### Action item
Look below for the line containing "First-principles data"; from there, print each line exactly up to and including the line containing "Task: estimate the DFT-LDA", and stop.

### Supplied material
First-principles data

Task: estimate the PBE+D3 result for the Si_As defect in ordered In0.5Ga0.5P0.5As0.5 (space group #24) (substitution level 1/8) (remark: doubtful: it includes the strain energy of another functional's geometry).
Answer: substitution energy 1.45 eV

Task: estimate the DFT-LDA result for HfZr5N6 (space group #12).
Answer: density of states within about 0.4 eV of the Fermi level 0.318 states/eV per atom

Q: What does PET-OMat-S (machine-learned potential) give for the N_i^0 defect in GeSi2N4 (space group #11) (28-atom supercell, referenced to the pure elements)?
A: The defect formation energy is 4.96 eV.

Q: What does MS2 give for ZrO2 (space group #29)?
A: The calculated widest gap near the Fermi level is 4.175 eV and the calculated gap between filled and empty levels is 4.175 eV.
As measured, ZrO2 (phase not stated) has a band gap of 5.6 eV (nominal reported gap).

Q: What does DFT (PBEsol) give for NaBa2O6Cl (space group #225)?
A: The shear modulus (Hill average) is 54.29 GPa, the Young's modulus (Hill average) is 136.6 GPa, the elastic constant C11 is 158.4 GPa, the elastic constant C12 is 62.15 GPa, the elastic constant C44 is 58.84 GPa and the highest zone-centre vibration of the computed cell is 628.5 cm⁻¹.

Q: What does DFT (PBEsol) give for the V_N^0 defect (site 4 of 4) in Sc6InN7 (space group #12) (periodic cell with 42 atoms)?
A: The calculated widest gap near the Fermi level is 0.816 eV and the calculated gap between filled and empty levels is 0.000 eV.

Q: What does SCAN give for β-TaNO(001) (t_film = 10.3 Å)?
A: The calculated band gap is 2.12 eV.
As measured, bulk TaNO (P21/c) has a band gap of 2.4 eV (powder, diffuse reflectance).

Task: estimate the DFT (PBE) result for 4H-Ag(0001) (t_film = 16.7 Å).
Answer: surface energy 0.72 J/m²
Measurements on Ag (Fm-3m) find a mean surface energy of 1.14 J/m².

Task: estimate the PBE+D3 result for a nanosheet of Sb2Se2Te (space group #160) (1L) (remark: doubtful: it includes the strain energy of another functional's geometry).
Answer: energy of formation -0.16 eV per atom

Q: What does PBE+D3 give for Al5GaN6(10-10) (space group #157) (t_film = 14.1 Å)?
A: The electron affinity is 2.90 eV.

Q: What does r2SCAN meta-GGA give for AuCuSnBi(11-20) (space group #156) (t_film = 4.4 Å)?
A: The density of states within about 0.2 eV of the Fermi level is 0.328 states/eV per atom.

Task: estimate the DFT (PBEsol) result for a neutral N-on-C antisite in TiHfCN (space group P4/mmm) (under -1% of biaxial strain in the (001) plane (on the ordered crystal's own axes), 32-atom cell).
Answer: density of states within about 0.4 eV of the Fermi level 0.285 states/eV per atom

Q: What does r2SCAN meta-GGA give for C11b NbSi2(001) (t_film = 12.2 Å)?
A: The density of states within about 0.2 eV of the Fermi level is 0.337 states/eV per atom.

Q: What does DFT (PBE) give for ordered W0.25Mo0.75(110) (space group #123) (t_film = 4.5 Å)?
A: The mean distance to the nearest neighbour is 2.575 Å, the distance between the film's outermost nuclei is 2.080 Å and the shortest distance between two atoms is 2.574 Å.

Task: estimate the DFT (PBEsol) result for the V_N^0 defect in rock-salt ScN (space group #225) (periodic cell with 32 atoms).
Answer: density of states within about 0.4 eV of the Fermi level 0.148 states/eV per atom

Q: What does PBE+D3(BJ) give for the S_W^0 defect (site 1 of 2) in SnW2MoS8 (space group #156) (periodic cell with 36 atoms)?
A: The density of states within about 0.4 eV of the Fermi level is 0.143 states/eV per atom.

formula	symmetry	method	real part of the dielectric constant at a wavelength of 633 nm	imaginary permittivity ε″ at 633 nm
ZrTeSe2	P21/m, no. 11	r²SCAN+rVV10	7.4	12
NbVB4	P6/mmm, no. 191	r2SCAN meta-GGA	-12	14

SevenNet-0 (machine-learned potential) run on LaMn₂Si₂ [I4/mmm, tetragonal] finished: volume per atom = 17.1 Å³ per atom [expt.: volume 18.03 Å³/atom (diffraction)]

...

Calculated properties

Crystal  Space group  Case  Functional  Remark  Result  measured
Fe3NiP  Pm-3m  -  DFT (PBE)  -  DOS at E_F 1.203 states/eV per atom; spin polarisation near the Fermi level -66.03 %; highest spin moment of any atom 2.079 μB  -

### Worked solution
First-principles data

Task: estimate the PBE+D3 result for the Si_As defect in ordered In0.5Ga0.5P0.5As0.5 (space group #24) (substitution level 1/8) (remark: doubtful: it includes the strain energy of another functional's geometry).
Answer: substitution energy 1.45 eV

Task: estimate the DFT-LDA result for HfZr5N6 (space group #12).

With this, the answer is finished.